The tooling was originally designed for full file system parsing. We added iTunes backup as an option for folks to develop specific artifacts for these. Since the backups have so little useful data in comparison to a full file system I have received little to none backup specific artifacts.

I think it is a good idea but I'm not sure how much benefit will it provide in the sense that almost all use cases involve full file systems and not backups.

As a mater of fact many of the artifacts that find stuff in a backup do so accidentally since the report comes from an artifact originally designed for a full file system. For example some of these FFS artifacts would get more hits on a backup if the paths were fully qualified instead of using the backup domains.
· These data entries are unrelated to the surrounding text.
Learned estimates of DFT results for known or invented materials (not calculations)

Formula, Symmetry, Theory, Phonon-limited resistivity at 300 K [μΩ cm]
DyPtZr, "Pnma, no. 62", ML-DFT (r2SCAN), 79
AlPt5Sn, "P4/mmm, no. 123", ML-DFT (r2SCAN), 18.2
GaMoSc2Sr, "Immm, no. 71", ML-DFT (r2SCAN), 53
IrPSc2, "Fm-3m, no. 225", ML-DFT (r2SCAN), 34.8
Al4Ba6CIr2N, "Imm2, no. 44", ML-DFT (r2SCAN), 102
Gd2H2KSe2, "P63/mmc, no. 194", ML-DFT (r2SCAN), 64
Al4MnNb, "Fd-3m, no. 227", ML-DFT (r2SCAN), 67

Long story short backups haven't been our focus per user population tool usage but I am happy to merge anything that helps any user case as long as the overhead is manageable and does not impacts creating an artifact. It has to be a really necessary change (like making all timestamps datetime objects for your html solution to work) in order to require an artifact creator to abide by a particular rule beyond the current ones.

Hope that makes sense.

On Sat, Nov 4, 2023, 6:03 PM James Habben @.***> wrote:

i think we could benefit from having a field that declares if this module is parsing an artifact from a filesystem dump or itunes backup. can certainly better inform users of what they can expect to extract using the module, but it could help in improving processing speed in allowing the script to skip a module or artifact of module if its not processing a data source that it can even extract data from. unsure if this would be better applied at the module or report artifact level.
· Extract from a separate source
# Values estimated by a neural network for possibly hypothetical materials (not calculations)

Formula  Method  Remark  Electron barrier from the first layer into the second [eV]
PbTiO3/Y0.5Bi0.5ScO3 (substrate: KTaO3(001))  an ML model of a dielectric-dependent hybrid + spin-orbit coupling  this method failed a lab check  1.71
PbHf0.75Ti0.25O3/PbZrO3 on NdScO3(001)  an ML model of a dielectric-dependent hybrid + spin-orbit coupling  this method failed a lab check  0.10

— Reply to this email directly, view it on GitHub https://github.com/abrignoni/iLEAPP/issues/568#issuecomment-1793565503, or unsubscribe https://github.com/notifications/unsubscribe-auth/AG3DPCYAYOPQCWBI4YEB2DDYC23RVAVCNFSM6AAAAAA6C26332VHI2DSMVQWIX3LMV43OSLTON2WKQ3PNVWWK3TUHMYTOOJTGU3DKNJQGM . You are receiving this because you commented.Message ID: @.***>

JamesHabben commented 10 months ago

yup. understood and agree. on the civilian side of this world, we deal almost exclusively with backups or non-FFS extractions. my testing with iLEAPP so far has been with a few icloud or itunes backups and i'm happy to see that many of the modules are finding data to process. i haven't fully thought out what adding a 'data source' type of field in the info structure would look like, but it would certainly help potential users (selfishly, me lol) to know if a module can parse data from a backup or if a FFS is required.